Murray adds that “Dan and I love it when people ask if there will be any more stories involving Matiu and Penny, which is a lovely endorsement of the books’ impact on readers…Dan and I are talking about adapting the series for screen …”

In response to the search words “challenges of co-authoring,” Google spat out 4,720,000 results in 0.69 seconds. I feel enlightened enough with Rabarts and Murray’s confessions.

Rabarts: “Disagree? Never. Sometimes. Always. It depends. Let’s just say, sometimes we make a plan, and sometimes we stick to it, and sometimes … a narrative digression.”

Murray: “Those digressions have paid off creatively, resulting in some great plot events. Dan’s prose is full of deliciously tenebrous flair … So even though I had an inkling of where the story might take us, it was always a surprise to open a chapter and find that Dan had thrust Penny and Matiu into some other hell-raising tangent … I just had to see where it might end.”

While the remarkable duo’s convergent creativity enthralls their readers, each retains distinct talents and preferences. Rabarts is also a podcast narrator, and Murray is an editor. Although Rabarts enjoys the downhill view from his little house, he works everywhere and anywhere. Murray likes writing in her office and taking occasional peeps at a cow paddock.

Both are multi-award-winners and nominees. Between them they’ve earned Sir Julius Vogel Awards for Best New Talent and Best Collected Work, an Australian Shadows Award for Best Edited Work, a Paul Haines Award for Long Fiction, multiple Bram Stoker Award nominations, and a Horror Writers Association Mentor of the Year award.

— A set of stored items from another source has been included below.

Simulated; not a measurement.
{"formula": "Li2MgHfSe4", "space_group": "P2/m", "property": "refractive index and optical absorption", "method": {"name": "r²SCAN by independent particles, moved to HSE06's gap, without excitons, local fields, phonons or spin–orbit coupling", "program": "dft", "known_error": "In our tests on 54 crystals with direct gaps over 1.2 eV, it missed the refractive index measured below the gap by 3% on average, while Abbe numbers were about a quarter too high, and absorption near the edge was often only half the measured."}, "notes": ["The onsets share the error of HSE06's gap. In our tests on 150 semiconductors to which it gave 1 to 4 eV, HSE06 missed the measured gap by 0.3 eV on average, and was up to about 1 eV too narrow in ionic ones.", "The remaining notes are on the crystal's structure and ground state.", "The gap in r²SCAN is typically 20 to 30% too narrow, by our tests.", "With spin–orbit coupling a gap in r²SCAN is usually too narrow, so it needn't be nearer the real one than the gap without."], "caution": "Some of these results are doubtful; see the notes after them.", "structure": {"cell": {"a": 6.672, "b": 3.85, "c": 6.752, "beta": 108.84}, "sites": [["Li", "1a", 0, 0, 0], ["Li", "1e", 0.5, 0.5, 0], ["Mg", "1f", 0, 0.5, 0.5], ["Hf", "1g", 0.5, 0, 0.5], ["Se", "2m", 0.2508, 0, 0.7374], ["Se", "2n", 0.2601, 0.5, 0.2575]], "relaxed_in": "r²SCAN", "starting_structure": "a calculated one from the Alexandria database"}, "values": {"refractive_index_at_long_wavelengths": 2.64, "electronic_permittivity": 6.98, "refractive_index_at_589_nm": 2.74, "refractive_index_at_589_nm_by_polarisation": {"along b": 2.56, "at 37° from c": 2.7, "at 18° from a": 2.95}, "birefringence_at_long_wavelengths": 0.227, "birefringence_at_589_nm": 0.388, "abbe_number": null, "onset_of_direct_absorption_at_1_per_μm_eV": 1.61, "onset_above_band_gap_eV": 0.08, "onset_of_direct_absorption_at_10_per_μm_eV": 3.08, "direct_absorption_at_589_nm_per_μm": 3.0, "efficiency_of_an_ideal_solar_cell_0.5_μm_thick_by_direct_absorption_percent": 26.6}, "ground_state": {"method": "r²SCAN", "program": "dft", "energy_above_hull_meV_per_atom": 17, "magnetic_order": "none"}, "notes_on_the_results": {"notes": ["Every transition is moved up by 0.42 eV, which makes the least direct gap 1.53 eV, as in HSE06. That is also its band gap.", "The transition across r²SCAN's least direct gap, at Γ, is weak: its Kane energy 2|p|²/m is 0.51 eV, as a mean over polarisations. That is summed over the 2 transitions within about 0.03 eV of the lowest. The first transition at that point whose mean Kane energy is 1 eV or more lies 1.69 eV higher.", "Some polarisation reaches 1 per μm at 1.55 eV, and at 2.96 eV all of them do, a spread of 1.42 eV. The first polarisation lies along b and the last at 31° from c, 90° apart.", "Up to 9 eV, the mean ε₂, smoothed by 0.1 eV, has peaks of 1.2 at 2.0 eV, 10 at 3.7 eV and 12 at 7.0 eV.", "Light of 589 nm lies above the direct gap, so the index there is the real part of a complex one, which we haven't tested and which can change fast with the wavelength. The mean index rises by 0.1144 from 656 to 486 nm, for an Abbe number of 15.2, which doesn't count, since the crystal absorbs at or near those wavelengths.", "Sunlight (AM1.5G) offers 28.1 mA/cm² above the band gap of 1.53 eV, of which a film 500 nm thick on a mirror, with no reflection at its front, absorbs 23.6. With only the radiative loss of a perfect absorber with that gap, a film's efficiency would be 26.6%.", "Spin–orbit coupling, which is left out, narrows the least direct gap by 0.15 eV, and may move the onsets by as much. The absorption at 589 nm could then be much stronger."]}, "run_times": {"this_property": ["HSE06 single point with band energies (8 atoms, 96 k-points, bands at 2 k-points): 11 s on 16 vCPUs (AMD EPYC).", "r²SCAN single point with independent-particle optics (8 atoms, 96 k-points, 90 bands, k·p interpolation between the k-points): 24 s on 4 vCPUs (AMD EPYC).", "r²SCAN single point with independent-particle optics (8 atoms, 96 k-points, 1 k-point for the optics, 17 empty bands): 8 s on 4 vCPUs (AMD EPYC).", "Together these used 5.1 vCPU-minutes."]}}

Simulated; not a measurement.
{"formula": "Ni2O(BO3)", "space_group": "Pnma", "property": "electric field gradients and quadrupole couplings", "method": {"name": "r²SCAN+U (U = 2.4 eV on Ni)", "program": "our DFT code", "known_error": "In our tests on 74 crystals, none a known magnet or with a U, 83 quadrupole couplings lay typically 10% from the measured ones, but small ones can be far off, and in four salts with nearly degenerate d orbitals Fe's Mössbauer splittings were mostly 1.6 to 3 times too large."}, "notes": ["The gradients are for atoms at rest. Vzz is the tensor's principal value of largest size. A coupling is the size of eQVzz/h, for the isotope's tabulated quadrupole moment Q (Stone, IAEA, INDC(NDS)-0833, 2021). A site's number counts its element's sites in the structure's order.", "The gradients are those of the magnetic state, whose order, uneven filling of the orbitals or slight distortion can give a site a gradient or an asymmetry that the structure's symmetry forbids. Where it makes a site's atoms differ, the largest is given. An NQR line leaves out the hyperfine field of that order, which would split it.", "The remaining notes are on the crystal's structure and ground state.", "In our tests on oxides of divalent Mn or Ni, the gap in r²SCAN with a U was mostly too narrow, by up to 1.8 eV.", "r²SCAN+U can choose the wrong magnetic order, or give one to a crystal that really has none."], "caution": "Some of these results are doubtful; see the notes after them.", "values": {"sites": {"Ni1": {"Vzz_1e21_V_per_m2": -1.03, "asymmetry": 0.51, "isotope": "61Ni", "quadrupole_coupling_size_MHz": 4.03, "highest_NQR_line_MHz": 2.1}, "Ni2": {"Vzz_1e21_V_per_m2": -2.11, "asymmetry": 0.67, "isotope": "61Ni", "quadrupole_coupling_size_MHz": 8.27, "highest_NQR_line_MHz": 4.44}, "B": {"Vzz_1e21_V_per_m2": 2.86, "asymmetry": 0.25, "Vzz_axis": "along b", "isotope": "11B", "quadrupole_coupling_size_MHz": 2.81, "highest_NQR_line_MHz": 1.42}, "O1": {"Vzz_1e21_V_per_m2": -7.69, "asymmetry": 0.47, "isotope": "17O", "quadrupole_coupling_size_MHz": 4.76, "highest_NQR_line_MHz": 1.37}, "O2": {"Vzz_1e21_V_per_m2": -9.69, "asymmetry": 0.15, "isotope": "17O", "quadrupole_coupling_size_MHz": 6.0, "highest_NQR_line_MHz": 1.79}, "O3": {"Vzz_1e21_V_per_m2": -5.62, "asymmetry": 0.74, "isotope": "17O", "quadrupole_coupling_size_MHz": 3.48, "highest_NQR_line_MHz": 0.961}, "O4": {"Vzz_1e21_V_per_m2": 3.64, "asymmetry": 0.3, "isotope": "17O", "quadrupole_coupling_size_MHz": 2.25, "highest_NQR_line_MHz": 0.664}}}, "structure": {"cell": {"a": 9.103, "b": 3.056, "c": 9.162}, "sites": [["Ni", "4c", 0.1116, 0.25, 0.1951], ["Ni", "4c", 0.1217, 0.25, 0.5631], ["B", "4c", 0.1581, 0.25, 0.8735], ["O", "4c", 0.0125, 0.25, 0.3877], ["O", "4c", 0.0108, 0.25, 0.8706], ["O", "4c", 0.2355, 0.25, 0.004], ["O", "4c", 0.2367, 0.25, 0.7434]], "relaxed_in": "r²SCAN+U (U = 2.4 eV on Ni)", "starting_structure": "a calculated one from the Alexandria database"}, "ground_state": {"method": "r²SCAN+U", "program": "our DFT code", "energy_above_hull_meV_per_atom": 10, "magnetic_order": "antiferromagnetic"}, "notes_on_the_results": {"notes": ["By Löwdin's projections, B's p orbital along the axis of Vzz holds 0.52 electrons, and the two across it 0.64 each on average. These counts move charge from anions to cations, so they compare only between sites with like neighbours, and to about 0.03 electron. In our tests an imbalance of under 0.2 electron followed the gradient poorly.", "The gradient at Ni1 and Ni2 is less sure than the known error says. In our repeats of gradients over 0.3 × 10²¹ V/m² that passed our other checks, our DFT code's and VASP's sizes differed by over a quarter at 17 of 48 sites of Ni and 12 of 44 of Ir, against 4% of all others.", "The remaining notes are on the crystal's structure and ground state.", "The pattern of the opposed spins is in doubt, since the order that was lowest in rougher runs seems to lack a change of structure by which the ground state gained.", "In its magnetic order, a distortion strains the crystal by up to 2.0% and shifts atoms by up to 0.08 Å, which is averaged out in the structure that is given.", "The electrons with a U may settle in several states, and this is the lowest that a search found in this cell."]}, "run_times": {"this_property": ["Our DFT code, r²SCAN+U single point with electric field gradients (56 atoms, 200 k-points, spin-polarised): 7.1 min on 16 vCPUs (AMD EPYC).", "Our DFT code, r²SCAN+U single point (56 atoms, 200 k-points, spin-polarised): 7.7 min on 16 vCPUs (AMD EPYC).", "Together these used 4.0 vCPU-hours."]}}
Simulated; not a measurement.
{"formula": "PrCo4B", "space_group": "P6/mmm", "property": "phonon-limited electrical resistivity", "method": {"name": "Harmonic phonons and their coupling to each spin's electrons by linear response in PBEsol, without spin–orbit coupling, and then the Boltzmann equation with the spins held in the ground state's order, whose result our own script scales to the converged plasma energies", "program": "our DFT code", "known_error": "It leaves out magnons and disorder of the spins, and in our tests it gave 0.24 to 0.79 times the measured resistivities of seven magnets that are ordered at 300 K, and Fe's current a polarisation of 21%, against 77% measured in a film (arXiv:2412.20531), but no crystal in those tests has 4f moments."}, "notes": ["The mesh of phonons stands for a supercell 11 Å wide.", "The resistivity that is given without an axis is the inverse of the conductivity's mean over directions, any mean free path is a mean too, and each plasma energy a root mean square.", "Magnons and disorder of the spins are left out. They add to the resistivity and mix the two spins' currents, the more so the nearer the ordering temperature is, which isn't calculated here. The 4f electrons of Pr are held in the core, so their moments neither scatter the carriers here nor count in telling which spin is the majority.", "A magnet's phonons are interpolated plainly, with no correction from the mesh for the Fermi surface, which can put λ a fifth or more off.", "These numbers are for spins that are held in order, which can itself make directions differ. If the real crystal orders only below 300 K, or not at all, then at 300 K its current isn't polarised, and any disordered moments may scatter more than the phonons do.", "It's in PBEsol since we don't run r²SCAN's linear response on magnets.", "The remaining notes are on the crystal's structure and ground state.", "Pr is calculated as trivalent, with its 4f electrons held in the core, so their moment and levels are left out. Its PAW file is pslibrary's, regenerated with an added f projector that was set by agreement with VASP.", "r²SCAN puts the magnetic metals Cr, Fe and Co too low in energy beside many of their compounds, so one that has been made can seem unstable, most of all where that element is among its competing phases.", "r²SCAN can give a metal moments that are too large, or that the real one lacks, and can choose the wrong order."], "caution": "Some of these results are doubtful; see the notes after them.", "values": {"resistivity_300K_microohm_cm": 37, "resistivity_by_axis_300K_microohm_cm": {"a": 66, "c": 20}, "current_weighted_mean_free_path_300K_nm": 8.0, "currents_spin_polarisation_towards_the_majority_percent": 92, "largest_size_of_that_polarisation_along_any_direction_percent": 97, "carriers_by_spin": {"majority": {"plasma_energy_eV": 2.7, "states_at_fermi_level_per_eV_per_atom": 0.18, "electron_phonon_coupling_lambda": 0.23, "transport_electron_phonon_coupling": 0.26}, "minority": {"plasma_energy_eV": 1.4, "states_at_fermi_level_per_eV_per_atom": 1.17, "electron_phonon_coupling_lambda": 1.73, "transport_electron_phonon_coupling": 1.69}}}, "structure": {"cell": {"a": 5.135, "c": 6.781}, "sites": [["Pr", "1a", 0, 0, 0], ["Pr", "1b", 0, 0, 0.5], ["Co", "2c", "1/3", "2/3", 0], ["Co", "6i", 0.5, 0, 0.2875], ["B", "2d", "1/3", "2/3", 0.5]], "relaxed_in": "r²SCAN", "starting_structure": "a measured one from the Crystallography Open Database"}, "ground_state": {"method": "r²SCAN", "program": "our DFT code", "energy_above_hull_meV_per_atom": 94, "magnetic_order_without_4f_moments": "ferromagnetic", "kind_of_order_is_decided_in_this_method": false}, "notes_on_the_results": {"notes": ["The values aren't for the structure given, but for the one to which it relaxes again in PBEsol, where its volume is 4.0% smaller. The moments within its atoms' spheres are 31% below the ground state's, and its net moment is 3.39 μB per formula unit, against the ground state's 4.41.", "The current is shared between the spins by Ziman's formula, as if only phonons scattered, and no collision flipped a spin. Its polarisation is then +92% in the mean over directions, and runs from +85% to +97% with the direction.", "Any mean free path isn't scaled to the converged plasma energies, and its convergence wasn't checked. With an eighth of the points on the mesh for the Fermi surface, the resistivity differs by up to 15%. For any spin that carries much of the current, the full mesh's density of states is within 3% of the converged one. The phonons' own mesh wasn't refined. At q = (0, 0, 0.5), q = (0, 0.5, 0) and q = (0.5, 0, 0.5) in the reciprocal axes of the cell that is given, where a distortion would double the primitive cell, the phonons are merely interpolated, so an instability there could be missed.", "The remaining notes are on the crystal's structure and ground state.", "The magnetic order is undecided, since no other order was obtained on this structure.", "A distortion to a lower symmetry strains the crystal by up to 1.4% and shifts atoms by up to 0.03 Å, which is averaged out in the structure that is given."]}, "run_times": {"this_property": ["Our DFT code, PBEsol single point (12 atoms, 60 k-points, spin-polarised): 15 s on 4 vCPUs (AMD EPYC).", "Our DFT code, PBEsol relaxation, 2 runs (12 atoms, spin-polarised): 43 s (576 k-points, 2 steps) and 84 s (240 k-points, 12 steps) on 16 vCPUs (AMD EPYC).", "Our DFT code, PBEsol DFPT electron–phonon coupling with its ground state and Boltzmann resistivity (12 atoms, 324 k-points, 12-point q-mesh, 6,144-point fine k- and q-mesh, spin-polarised): 3.9 h on 60 vCPUs (Intel Xeon).", "Together these used 237 vCPU-hours."]}}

It seems Ra, the Maori sun god, smiles on the pair as they shine a light into the darkness.


Dan Rabarts is the multi-award-winning writer of fantasy novels and speculative fiction, sometime narrator of podcasts (including stories for the Hugo award-winning StarShipSofa), occasional sailor of sailing things, and father of two wee miracles in a little house on a hill under the southern sun.

To learn more about the author and his work, please visit his website.

Lee Murray is a multi-award-winning writer and editor of science fiction, fantasy, and horror (Sir Julius Vogel, Australian Shadows) and three-time Bram Stoker Award® nominee from Aotearoa New Zealand. She lives in the sunny Bay of Plenty, where she conjures stories from her office overlooking a cow paddock.